In Focus

10 Online Marketing Blunders to Avoid

#2: Forgetting bandwidth

Years ago, when I worked at another agency, we had a direct response client who used our agency for media planning and buying services only. A few days after launching a campaign, I sent the client some preliminary results that showed rather dismal conversion rates across the board. He called me back in a panic.

I explained that I had suspicions about his hosting provider and that he should consider upgrading his bandwidth now that his company was rolling out a campaign. The client replied that there was no way latency was responsible for the low conversion rates.

Later in the day, after I had pulled some data that showed a huge across-the-board dropoff from clicks to page landings, and supplemented that with some uptime graphs from Netcraft, his tune changed. We paused the campaign, changed providers and re-launched. Conversion rates blew away the results we had seen previously.

In retrospect, a bandwidth check should be standard operating procedure before launching a campaign of significant size.
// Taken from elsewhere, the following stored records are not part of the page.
We ran r2SCAN meta-GGA on a (101)-oriented tetragonal WSi surface (P4/nmm) and found that its workfunction is 4.83 eV.

We ran Boltzmann equation in r2SCAN+U on monoclinic Cd₃Ni₃As₄O₁₆ (P2₁/c) and found that its relative contribution of phonon coherences to the lattice thermal conductivity at room temperature (BTE, r2SCAN+U) is 60.75 % and its mean relative phonon linewidth at room temperature (BTE, r2SCAN+U) is 5.49 %.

Simulation summary

When CaCs2Mn2Te4 [C2/m, No. 12] (+2.4% (010) biaxial strain, out-of-plane dimension fixed) is calculated with HSE06, the net moment is 0.00 μB per atom.
We ran HSE06 on IrCu [I41/amd] and found that its elastic Debye temperature is 328.2 K.
We ran LDA on InSbSe2 [C2/m, No. 12] and found that its volume is 29.3 Å³ per atom.
We ran PBEsol on C8CrTa4WZr2 [P-1, No. 2] ((001)-plane biaxial strain: +1.5%) and found that its volume is 11.2 Å³ per atom.
We ran r²SCAN on AuBr2I3K2 [P-1, No. 2] and found that its lattice constant a is 6.698 Å, its lattice constant b is 7.174 Å, its lattice constant c is 7.665 Å, its density is 4.368 g/cm³ and its mean distance to the nearest neighbour is 2.895 Å.
When In2Ga2Te3S3 [Cm] is calculated with PBE0, the theoretical band gap is 1.60 eV.
We ran SOGGA11 on TaTiVSnS8 [P2/m] and found that its net moment is 0.14 μB per atom.
When Ag12AuCu [Cmmm, No. 65] (+1% [100] uniaxial strain) is calculated with PBEsol, the volume is 16.3 Å³ per atom.
When CuNa2NiO4 [P2/m, No. 10] is calculated with BEEF-vdW, the theoretical band gap is 0.00 eV.
When IrRu5TaTi [Pmm2, No. 25] is calculated with PBEsol, the elastic Debye temperature is 436.0 K.
We ran revTPSS on CO2 (carbon dioxide) [P42/mnm, No. 136] (at 1 gigapascals) (remark: doubtful) and found that its hole mass (harmonic mean over directions) is 3.043 m_e.
When PdY [Pnma, No. 62] is calculated with PBEsol, the density is 7.536 g/cm³, the mean distance to the nearest neighbour is 2.870 Å, the lattice constant b is 4.566 Å, the lattice constant c is 5.497 Å and the mean distance from the Y site to its 7 nearest neighbours is 2.951 Å.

Computed values

[PET-OMat-S (machine-learned potential)] InGa4AsP4 (#160): bulk modulus K = 67 GPa
[PBEsol] LiMgPtP (F-43m): atomic volume = 14.1 Å3/atom
[LDA] In2TeS (Pmn21), +1% uniaxial strain along [001] (remark: doubtful: it relaxed to a cell whose proportions differ from the given one's by over 8%): atomic volume = 26.7 Å3/atom
[r2SCAN] Ag2InBSe4 (I-4): hole effective mass m_h* harmonically averaged over directions = 0.680 m_0
[PBEsol] La3Se2SF3 (#155): average electron effective mass = 0.35 m_0
[r2SCAN] TiCuAl2 intermetallic (#123): atomic volume = 14.5 Å3/atom
[PBEsol] theta-Al2O3, +1% equibiaxial strain in (001) (remark: without LO-TO splitting): highest-frequency Γ mode without LO–TO splitting = 812 cm^-1 [lab value: unstrained Al2O3 (corundum, R-3c): highest zone-centre phonon = 751 cm⁻¹ (ceramic, Raman backscattering)]
[PET-MAD-S 1.6+D3(BJ) (machine-learned potential)] InAlSSe (#6): bulk modulus K = 33 GPa
[Stillinger-Weber (force field)] Cd3Zn2S4Se (#160), uniaxial [11-20] strain of -0.5% (remark: without LO-TO splitting): highest-frequency Γ mode without LO–TO splitting = 444 cm^-1
[PET-OMat-S (machine-learned potential)] titanium niobium vanadium nitride TiNbV2N4 (#156): formation energy per atom = -1.17 eV atom⁻¹
[MACE-MPA-0 (machine-learned potential)] La2Zn3InAl4 (Amm2): bulk modulus K = 72 GPa
[PET-OMAD-S (machine-learned potential)] Be2Cd2ZnHgS6 (#8): Voigt–Reuss–Hill shear modulus = 24.42 GPa, Young's modulus (Voigt–Reuss–Hill average) = 65.39 GPa, highest zone-center phonon frequency of the computed cell = 596.1 cm^-1, mixing energy relative to BeCdHgS3 and BeCdZnS3 in the P3m1 structure = 0.326 meV atom⁻¹, Poisson's ratio (Voigt–Reuss–Hill average) = 0.339, polycrystalline longitudinal sound velocity = 4.562 km s⁻¹
[TASK] indium telluride InTe (#166), -0.8% equibiaxial strain in (0001): computed E_g = 1.18 eV [lab value: unstrained InTe (tetragonal TlSe-type, I4/mcm): band gap = 0.4 eV (77 K, scanning tunnelling spectroscopy)]
[DD-r²SCANH] chalcopyrite MgSiP2, uniaxially strained by -2.25% along [001], zero transverse strain: computed E_g = 2.01 eV [lab value: unstrained MgSiP2 (chalcopyrite, I-42d): band gap = 2.34 eV (UV-vis-NIR transmittance)]
[Stillinger-Weber (force field)] Hg8S6SeTe (#160): atomic volume = 26.4 Å3/atom
[PET-OMat-S (machine-learned potential)] TiMoRu6 (P4/mmm) (remark: without LO-TO splitting): highest-frequency Γ mode without LO–TO splitting = 207 cm^-1
[HSE06+D3(BJ)] SrMnAs (P4/nmm) (remark: not the ground state; doubtful: it relaxed to a cell whose proportions differ from the given one's by over 8%): transverse wave speed c_T in a polycrystalline solid = 2.701 km s⁻¹, θ_D^el = 312.8 K
[AM05] ZrTaAg intermetallic (#129): formation energy per atom = -0.07 eV atom⁻¹
[r2SCAN] W2Nb2CN (#156) (remark: without LO-TO splitting): highest-frequency Γ mode without LO–TO splitting = 633 cm^-1
[HISS+SOC] Ta4AlW5 intermetallic (#123): computed E_g = 0.00 eV
[PBEsol] NaSr2CsCl6 (R3): total (electronic + ionic) dielectric constant = 7.1
[r2SCAN] Na2AgTlBr3Cl3 (#1) (remark: doubtful): hole effective mass m_h* harmonically averaged over directions = 1.575 m_0
[r2SCAN] lanthanum palladium copper germanide La2PdCuGe2 (#187), uniaxial [1-100] strain of +1.6%: density of electronic states g(E) within roughly 0.2 eV on either side of the Fermi level = 0.536 states/eV per atom, energy relative to the unstrained structure = 2.098 meV atom⁻¹, axial stress under uniaxial loading (tensile positive) = 1.719 GPa
[Stillinger-Weber (force field)] Zn3Se2Te (Imm2) (remark: without LO-TO splitting): highest-frequency Γ mode without LO–TO splitting = 324 cm^-1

We know about the classic examples of how live events like Victoria's Secret lingerie shows and IBM's human versus computer chess matches can bring web servers to their knees, but sometimes we forget that a large ad campaign can have the same effect.

Before launching any sort of outbound campaign that's expected to bring in a significant amount of web traffic, check with your hosting provider or IT professional to make sure the incremental demand won't slow your site down to a crawl or cause a fatal web server crash.